The Tortoise Economy
by Robert Reich
Wednesday, September 8, 2010
After a typical recession, growth surges until the economy reemerges from whatever hole it fell into and returns to its normal growth path. Usually that surge isn’t difficult to accomplish once the upswing begins because all the assets the economy needs to get back to its old path are readily available – lots of people who have been laid off or have come into the job market and been unable to find work, unused office and retail space, factories and equipment that had been idled. After the economy returns to normal and almost all these people and physical assets are back to work, growth slows to its normal pace.
But this time it’s not happening that way. More than two and a half years after the Great Recession began, many months after we hit bottom and when in a normal “recovery” we’d expect growth to surge, the opposite is happening. Growth is slowing.

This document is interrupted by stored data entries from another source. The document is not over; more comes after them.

Surrogate-model predictions

When the interface of CaTiO3 with CaZrO3, coherently strained to (001)-oriented LaGaO3 is calculated with an ML model of a dielectric-dependent hybrid+SOC (remark: this method failed a lab check), the conduction-band edge of CaZrO3 above that of CaTiO3 is 1.90 eV.

When the interface of β-Ga1.75Al0.25O3 with β-Ga1.5In0.5O3, coherently strained to (010)-oriented β-Ga2O3 is calculated with an ML model of a dielectric-dependent hybrid+SOC (remark: this method failed a lab check), the conduction-band edge of β-In0.5Ga1.5O3 above that of β-Al0.25Ga1.75O3 is -0.75 eV.

When the interface of Sr0.5Ba0.5TiO3 with PbGe0.75Zr0.25O3, coherently strained to (001)-oriented Sr0.5Pb0.5HfO3 is calculated with an ML model of a dielectric-dependent hybrid+SOC (remark: this method failed a lab check), the conduction-band edge of PbZr0.25Ge0.75O3 above that of Ba0.5Sr0.5TiO3 is 0.28 eV.

We ran an ML model of a dielectric-dependent hybrid+SOC on the interface of PbTi0.75Zr0.25O3 with Na0.5K0.5SbO3, coherently strained to (001)-oriented SrTiO3 (remark: this method failed a lab check) and found that its conduction-band edge of K0.5Na0.5SbO3 above that of PbZr0.25Ti0.75O3 is -1.74 eV.

We ran an ML model of a dielectric-dependent hybrid+SOC on β-Ga2O3/β-Al1.25In0.5Ga0.25O3 on β-Al1.5Ga0.5O3(−201) (remark: this method failed a lab check) and found that its conduction-band edge of β-Al1.25In0.5Ga0.25O3 above that of β-Ga2O3 is 0.52 eV.

When the interface of BaGe0.25Hf0.75O3 with K0.5Ag0.5Ta0.5Nb0.5O3, coherently strained to (001)-oriented BaSnO3 is calculated with an ML model of a dielectric-dependent hybrid+SOC (remark: this method failed a lab check), the conduction-band edge of K0.5Ag0.5Ta0.5Nb0.5O3 above that of BaHf0.75Ge0.25O3 is -2.36 eV.

When Ba0.5Sr0.5TiO3/PbZr0.25Ge0.75O3 on BaTi0.75Ge0.25O3(001) is calculated with an ML model of a dielectric-dependent hybrid+SOC (remark: this method failed a lab check), the conduction-band edge of PbZr0.25Ge0.75O3 above that of Ba0.5Sr0.5TiO3 is 0.39 eV.

When the interface of BaTiO3 with K0.5Ag0.5Nb0.75Sb0.25O3, coherently strained to (001)-oriented SrSnO3 is calculated with an ML model of a dielectric-dependent hybrid+SOC (remark: this method failed a lab check), the conduction-band edge of K0.5Ag0.5Nb0.75Sb0.25O3 above that of BaTiO3 is -0.33 eV.

We ran an ML model of a dielectric-dependent hybrid+SOC on KTaO3/Ba0.5Sr0.5HfO3 on PrScO3(001) (remark: this method failed a lab check) and found that its conduction-band edge of Ba0.5Sr0.5HfO3 above that of KTaO3 is 2.01 eV.

We ran an ML model of a dielectric-dependent hybrid+SOC on β-Al0.5Ga1.5O3/β-Al0.5In0.5GaO3 on β-Al0.5Ga1.5O3(−201) (remark: this method failed a lab check) and found that its conduction-band edge of β-Al0.5In0.5GaO3 above that of β-Al0.5Ga1.5O3 is -0.32 eV.

When the interface of β-Ga0.75Al1.25O3 with β-Al1.25In0.25Ga0.5O3, coherently strained to (−201)-oriented β-Al0.75Ga1.25O3 is calculated with an ML model of a dielectric-dependent hybrid+SOC (remark: this method failed a lab check), the conduction-band edge of β-Al1.25In0.25Ga0.5O3 above that of β-Al1.25Ga0.75O3 is -0.31 eV.

When SrHf0.5Ti0.5O3/BaTiO3 on BaSn0.25Ti0.75O3(001) is calculated with an ML model of a dielectric-dependent hybrid+SOC (remark: this method failed a lab check), the conduction-band edge of BaTiO3 above that of SrHf0.5Ti0.5O3 is -1.01 eV.

We ran an ML model of a dielectric-dependent hybrid+SOC on the interface of CaSnO3 with LaLuO3, coherently strained to (001)-oriented SrZrO3 (remark: this method failed a lab check) and found that its conduction-band edge of LaLuO3 above that of CaSnO3 is 3.30 eV.

We ran an ML model of a dielectric-dependent hybrid+SOC on the interface of β-Ga1.5Al0.5O3 with β-In0.5Al0.5GaO3, coherently strained to (−201)-oriented β-Al0.25Ga1.75O3 (remark: this method failed a lab check) and found that its conduction-band edge of β-Al0.5In0.5GaO3 above that of β-Al0.5Ga1.5O3 is -0.29 eV.

When the interface of β-Ga1.75Al0.25O3 with β-Ga2O3, coherently strained to (001)-oriented β-AlIn0.5Ga0.5O3 is calculated with an ML model of a dielectric-dependent hybrid+SOC (remark: this method failed a lab check), the conduction-band edge of β-Ga2O3 above that of β-Al0.25Ga1.75O3 is -0.18 eV.

When the interface of Ba0.5Pb0.5Hf0.25Ti0.75O3 with KNbO3, coherently strained to (001)-oriented KTa0.75Nb0.25O3 is calculated with an ML model of a dielectric-dependent hybrid+SOC (remark: this method failed a lab check), the conduction-band edge of KNbO3 above that of Ba0.5Pb0.5Hf0.25Ti0.75O3 is -0.42 eV.

We ran an ML model of a dielectric-dependent hybrid+SOC on the interface of CaZrO3 with KTaO3, coherently strained to (001)-oriented NdGaO3 (remark: this method failed a lab check) and found that its conduction-band edge of KTaO3 above that of CaZrO3 is -2.26 eV.

We ran an ML model of a dielectric-dependent hybrid+SOC on La0.5Bi0.5Ga0.5Y0.5O3/YSc0.5Lu0.5O3 on K0.5Ag0.5TaO3(001) (remark: this method failed a lab check) and found that its conduction-band edge of YSc0.5Lu0.5O3 above that of La0.5Bi0.5Ga0.5Y0.5O3 is 2.31 eV.

We ran an ML model of a dielectric-dependent hybrid+SOC on the interface of CaSnO3 with Ag0.5Na0.5TaO3, coherently strained to (001)-oriented SrTiO3 (remark: this method failed a lab check) and found that its conduction-band edge of Na0.5Ag0.5TaO3 above that of CaSnO3 is -0.50 eV.

When the interface of β-Ga1.25Al0.75O3 with β-AlGa0.5In0.5O3, coherently strained to (010)-oriented β-Al0.5In0.5GaO3 is calculated with an ML model of a dielectric-dependent hybrid+SOC (remark: this method failed a lab check), the conduction-band edge of β-AlIn0.5Ga0.5O3 above that of β-Al0.75Ga1.25O3 is -0.56 eV.

We ran an ML model of a dielectric-dependent hybrid+SOC on SrSnO3/AgTa0.75Sb0.25O3 on SrTiO3(001) (remark: this method failed a lab check) and found that its conduction-band edge of AgTa0.75Sb0.25O3 above that of SrSnO3 is -0.21 eV.

When the interface of Bi0.5La0.5ScO3 with KNb0.25Ta0.75O3, coherently strained to (001)-oriented NdGaO3 is calculated with an ML model of a dielectric-dependent hybrid+SOC (remark: this method failed a lab check), the conduction-band edge of KTa0.75Nb0.25O3 above that of La0.5Bi0.5ScO3 is -1.38 eV.

When NaTa0.5Sb0.5O3/LaAlO3 on LSAT(001) is calculated with an ML model of a dielectric-dependent hybrid+SOC (remark: this method failed a lab check), the conduction-band edge of LaAlO3 above that of NaTa0.5Sb0.5O3 is 0.52 eV.

When the interface of β-Ga1.5Al0.5O3 with β-AlGa0.5In0.5O3, coherently strained to (−201)-oriented β-Al0.75Ga1.25O3 is calculated with an ML model of a dielectric-dependent hybrid+SOC (remark: this method failed a lab check), the conduction-band edge of β-AlIn0.5Ga0.5O3 above that of β-Al0.5Ga1.5O3 is -0.14 eV.

When the interface of β-Al0.25In0.5Ga1.25O3 with β-Ga0.5Al1.5O3, coherently strained to (010)-oriented β-Ga2O3 is calculated with an ML model of a dielectric-dependent hybrid+SOC (remark: this method failed a lab check), the conduction-band edge of β-Al1.5Ga0.5O3 above that of β-Al0.25In0.5Ga1.25O3 is 1.77 eV.

We ran an ML model of a dielectric-dependent hybrid+SOC on the interface of BaGe0.5Hf0.5O3 with BiInO3, coherently strained to (001)-oriented PbHf0.75Sn0.25O3 (remark: this method failed a lab check) and found that its conduction-band edge of BiInO3 above that of BaHf0.5Ge0.5O3 is -1.66 eV.

We ran an ML model of a dielectric-dependent hybrid+SOC on the interface of SrTi0.5Hf0.5O3 with Ag0.5Na0.5TaO3, coherently strained to (001)-oriented SrTiO3 (remark: this method failed a lab check) and found that its conduction-band edge of Na0.5Ag0.5TaO3 above that of SrHf0.5Ti0.5O3 is -0.63 eV.

We ran an ML model of a dielectric-dependent hybrid+SOC on PbGeO3/LaAl0.75Lu0.25O3 on KTa0.25Nb0.75O3(001) (remark: this method failed a lab check) and found that its conduction-band edge of LaAl0.75Lu0.25O3 above that of PbGeO3 is 3.95 eV.

We ran an ML model of a dielectric-dependent hybrid+SOC on Ba0.5Pb0.5SnO3/AgTaO3 on BiInO3(001) (remark: this method failed a lab check) and found that its conduction-band edge of AgTaO3 above that of Ba0.5Pb0.5SnO3 is 0.62 eV.

When the interface of AgNbO3 with KNb0.75Ta0.25O3, coherently strained to (001)-oriented SrTiO3 is calculated with an ML model of a dielectric-dependent hybrid+SOC (remark: this method failed a lab check), the conduction-band edge of KTa0.25Nb0.75O3 above that of AgNbO3 is 0.02 eV.

We ran an ML model of a dielectric-dependent hybrid+SOC on BiGaO3/PbTiO3 on SrTiO3(001) (remark: this method failed a lab check) and found that its conduction-band edge of PbTiO3 above that of BiGaO3 is -0.51 eV.

When the interface of β-In0.5Al0.5GaO3 with β-Ga1.5Al0.5O3, coherently strained to (001)-oriented β-AlIn0.25Ga0.75O3 is calculated with an ML model of a dielectric-dependent hybrid+SOC (remark: this method failed a lab check), the conduction-band edge of β-Al0.5Ga1.5O3 above that of β-Al0.5In0.5GaO3 is 0.45 eV.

The underlying problem is structural, not cyclical. There will be no return to normal because normal got us into the hole in the first place. And the normal kind of prescriptions can’t possibly get us out. Until the economy is restructured so more Americans share in its gains, the economy won’t make many gains. We’ll be forever trying to scale a wall that can’t be, because the vast majority of Americans lack the purchasing power to move upward.
The current battle is over the extension of the Bush Tax Cuts. Whether for the rich or just those under $250K they are by definition NOT STIMULATIVE. It doesn’t add anything to aggregate demand because it’s money you already have. It is not being spent to create new demand.
Likewise business tax cuts. Businesses are already sitting on $2 Trillion that they are not spending because there is no demand for the goods and services they produce. They are awash in cash and credit and giving them any more is like pushing a string.
That leaves Government and they have 2 choices, give money to people who will spend it (which is why giving to the poorest is the most stimulative, because they’ll definitely spend and not save it thus creating demand), OR spending it themselves. The only “stimulative” part of Obama’s new proposal is the $50 Billion spent on Infrastructure and it’s not enough. The rest of the money is wasted pushing string and if you claim to care about “deficits” (and the bond market says you shouldn’t even if you’re not a Modern Monetary Theorist) you’re a hypocritical liar to support that and not the spending.
IF you wish to increase aggregate demand AND not increase the deficit THEN you should be talking about explicitly redistributionist policies that take money away from those who are not spending it to create demand and giving it to those who will.
Supply side economics is “Voodoo Economics”. It has been tried and it has failed. Spectacularly.
The most economically productive period in American History is the 40s, 50s, and 60s when the concentration of wealth was lower, the marginal tax rates higher, and business more regulated.
It’s amazing to me that those most anxious to turn back the clock socially are the most reluctant to do so economically.